The White House Office of Science and Technology Policy recently put out a request for information on “(1) The legal and governance implications of AI; (2) the use of AI for public good; (3) the safety and control issues for AI; (4) the social and economic implications of AI;” and a variety of related topics. I’ve reproduced MIRI’s submission to the RfI below:
I. Review of safety and control concerns
AI experts largely agree that AI research will eventually lead to the development of AI systems that surpass humans in general reasoning and decision-making ability. This is, after all, the goal of the field. However, there is widespread disagreement about how long it will take to cross that threshold, and what the relevant AI systems are likely to look like (autonomous agents, widely distributed decision support systems, human/AI teams, etc.).
Despite the uncertainty, a growing subset of the research community expects that advanced AI systems will give rise to a number of foreseeable safety and control difficulties, and that those difficulties can be preemptively addressed by technical research today. Stuart Russell, co-author of the leading undergraduate textbook in AI and professor at U.C. Berkeley, writes:
The primary concern is not spooky emergent consciousness but simply the ability to make high-quality decisions. Here, quality refers to the expected outcome utility of actions taken, where the utility function is, presumably, specified by the human designer. Now we have a problem:
1. The utility function may not be perfectly aligned with the values of the human race, which are (at best) very difficult to pin down.
2. Any sufficiently capable intelligent system will prefer to ensure its own continued existence and to acquire physical and computational resources – not for their own sake, but to succeed in its assigned task.
A system that is optimizing a function of n variables, where the objective depends on a subset of size k<n, will often set the remaining unconstrained variables to extreme values; if one of those unconstrained variables is actually something we care about, the solution found may be highly undesirable. This is essentially the old story of the genie in the lamp, or the sorcerer’s apprentice, or King Midas: you get exactly what you ask for, not what you want.
Researchers’ worries about the impact of AI in the long term bear little relation to the doomsday scenarios most often depicted in Hollywood movies, in which “emergent consciousness” allows machines to throw off the shackles of their programmed goals and rebel. The concern is rather that such systems may pursue their programmed goals all too well, and that the programmed goals may not match the intended goals, or that the intended goals may have unintended negative consequences.

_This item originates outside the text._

{"notes_with_values_in_HSE06_unless_they_name_another_method": ["In r²SCAN the level lies outside the gap, so one of the two charges would give up its carrier to a band."]}, "run_times": ["HSE06 relaxation and search for lower electronic states in our DFT code, 3 runs (145 atoms): 44 to 52 s each on one H100.", "HSE06 in our DFT code: both charges' relaxations, the points of both curves, and the searches for lower electronic states (145 atoms): 304 s on one H100.", "HSE06 relaxation of the perfect supercell, and band edges in the primitive cell, in our DFT code (144 atoms): 19 s on one H200.", "HSE06 electron–phonon couplings with the band edges in our DFT code (145 atoms): 179 s on one H100.", "DD-r²SCAN in our DFT code: both charges' relaxations, the points of both curves, and the searches for lower electronic states (145 atoms): 441 s on one H100.", "DD-r²SCAN relaxation of the perfect supercell, and band edges in the primitive cell, in our DFT code (144 atoms): 17 s on one H200.", "HISS in our DFT code: both charges' relaxations, the points of both curves, and the searches for lower electronic states (145 atoms): 394 s on one H100.", "HISS relaxation of the perfect supercell, and band edges in the primitive cell, in our DFT code (144 atoms): 49 s on one H200.", "r²SCAN in our DFT code: both charges' relaxations, the points of both curves, and the searches for lower electronic states (145 atoms): 1,456 s on 32 vCPUs (Intel Xeon).", "r²SCAN relaxation of the perfect supercell, and band edges in the primitive cell, in our DFT code (144 atoms): 20 s on 32 vCPUs (AMD EPYC)."]}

These challenges are not entirely novel. We can compare them to other principal-agent problems where incentive structures are designed with the hope that blind pursuit of those incentives promotes good outcomes. Historically, principal-agent problems have been difficult to solve even in domains where the people designing the incentive structures can rely on some amount of human goodwill and common sense. Consider the problem of designing tax codes to have reliably beneficial consequences, or the problem of designing regulations that reliably reduce corporate externalities. Advanced AI systems naively designed to optimize some objective function could result in unintended consequences that occur on digital timescales, but without goodwill and common sense to blunt the impact.
Given that researchers don’t know when breakthroughs will occur, and given that there are multiple lines of open technical research that can be pursued today to address these concerns, we believe it is prudent to begin serious work on those technical obstacles to improve the community’s preparedness.